The fort employed 15-18 people, all Mexican. Cottonwood pickets formed the perimeter and that fence was meant to keep animals inside the fort and was not for protection. The common articles of trade were horses along with beaver, otter, deer, sheep, and elk skins, in barter for ammunition, firearms, knives, tobacco, beads, awls, etc. Over time Robidoux built two more forts, Fort Uintah for trade and Fort Robidoux, built to ward of the intrusion of the Hudson’s Bay Company.

Cottonwood pickets formed the perimeter and that fence was meant to keep animals inside the fort and were not for protection. Over time Robidoux built two more forts, Fort Uintah and Fort Robidoux, a fort built to ward of the intrusion of the Hudson’s Bay Company.

In the mid-1830’s beaver pelt prices dropped rapidly due to style changes in the East. To make up for lost revenues Fort Uncompahgre increased its trade in California horses and in Indian slaves although the practice was prohibited but not enforced by Spanish and later Mexican authorities. More powerful tribes would capture the women and children of their weaker neighbors and sell them in the northern colonies (New Mexico) where demand for laborers and wives was high. In the 1830’s boys between the ages of 8 to 12 years were valued at $50 to $100 in trade goods and girls were worth approximately twice as much.

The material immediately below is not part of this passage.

Computed values

When an iodine dopant on a sulfur site (IS) in Hf2SSeTe2 (P3m1, trigonal) (substitution level 1/4) is calculated with LAK, the near-Fermi-level density of states (DOS, window half-width ≈ 0.4 eV) is 0.271 states/eV per atom.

By 1841 the Oregon Trail had been opened up and became a major route for immigrants, hauling freight and supplying posts such as Fort Hall and Fort Bridger. The effect was that Oregon Trail freight costs were lower and goods manufactured in the east were less expensive than what Robidoux could offer. The Indians didn’t understand the logistical and industrial economics and felt they had been cheated for years by the Santa Fe and Taos traders, including Robidoux.

War broke out in the summer of 1843 between the Utes and Mexicans and it spread into the Gunnison River basin. The fort was defenseless as it was designed more as a holding area for livestock. All but one Mexican were slaughtered by the Utes with women taken hostage. One Mexican trapper escaped carnage arriving fourteen days later hungry and exhausted in Taos. A visiting American was captured and later released with a message for Robidoux that all furs, hide and buildings were intact at the fort, that the Ute’s quarrel was with the Mexicans, not Americans, nor French. No one knows if the Ute’s were trying to lure Robidoux back to the fort so the could kill him or they truly wanted to resume trade.

The fort was left standing and vacant for two years before it was destroyed by local Utes. Robidoux never returned to the Uintah Basin to trap or trade for furs. In 1990 Fort Encompahgre was reconstructed upriver from its presumed original location on land owned by the City of Delta, CO.

The fort was located right next to a big city park which had a couple of bark parks. The dogs didn’t run much preferring to sniff the perimeter and greet other dogs through a chain link fence.

We continued on to Montrose (19,500 souls), elevation 5800 feet, the seat of Montrose County and gateway to the Black Canyon of the Gunnison National Park. We headed southeast towards Gunnison still on US50. After a few miles a sign indicates that the Black Canyon of the Gunnison National Park is to the left so that’s the direction we go. We arrived in the park and find zero parking for RV’s as all RV spots were taken by autos. Sheesh! So I double parked, jumped out and took a couple of photos of the 2000 foot deep, black walled canyon. From what we saw that canyon is right up there with the most impressive natural sights we’ve seen.

The road has us gaining altitude fast. We climb to Cerro Summit, elevation 8042 feet, then drop down a ways, the road now twisting and turning through cuts and draws between ridges and steep sided cliffs, eventually leveling out as we reach Blue Mesa Reservoir. We are only a few miles from Gunnison now and coast into our home for three nights.